To answer in simple terms WHY do you need data governance:

The data should be:

  • Easily findable
  • Easily accessible
  • High quality (Accurate, complete and consistent)
  • Easy to work with
  • Access secured
  • Regulations compliant
  • Archived when near-active
  • Properly discarded when obsolete

In addition:

  • There should be no operational friction

That’s pretty much it!

The trick is that everything should be working like a well-oiled machine: the data should be well mapped, there should be no unplanned systems outage because of mismanaged data and the process should be smooth and well documented.

Now how to achieve it?

Well 🙂 that is another story:

To design the whole process can take a while. Here are some steps to make it happen:

  • Metrics for measuring DG success should be identified (number of issues opened, closed, in progress, number of data fields standardized, + there is much more)
  • Data should be classified starting with business glossary (people have to be on the same page)
  • Data cleaning processes for quality should be outlined and checked for problems (initial system conversion, data consolidation, manual data entry, batch feeds, real time interfaces, others)
  • Data Connections specified, Master Data Management outlined
  • On the business side:

How the data is created, used, updated and when disposed – specified (policies for data retention, access, etc.) BI and DW components accounted for, etc.

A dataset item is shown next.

Simulation summary

| Crystal | Symmetry | Functional | m_spin(Mo) [μB] |
|---|---|---|---|
| δ3-MoN | - | MS2 | 0.00 |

  • On the IT side: How and where the data is maintained, stored, archived, disposed of – specified (functional flow diagrams with concept / logical  / physical architectures considering all IT and business aspects including policies, IT optimized methods, DB management, Security, etc.)
  • Who are the accountable parties
  • Who are decision makers
  • Who are data stewards
  • Communication protocol specified (meetings, emails, etc.)

 

Create a company Data Governance Workbook. Start small, with something simple (one project or initiative), keep the whole company in perspective. Develop a conceptual design, test it, modify if needed, implement it, monitor the success. Now you have a developed framework, work off the framework with another project.

Can be quite a long process but on the long run is definitely worth the money spent.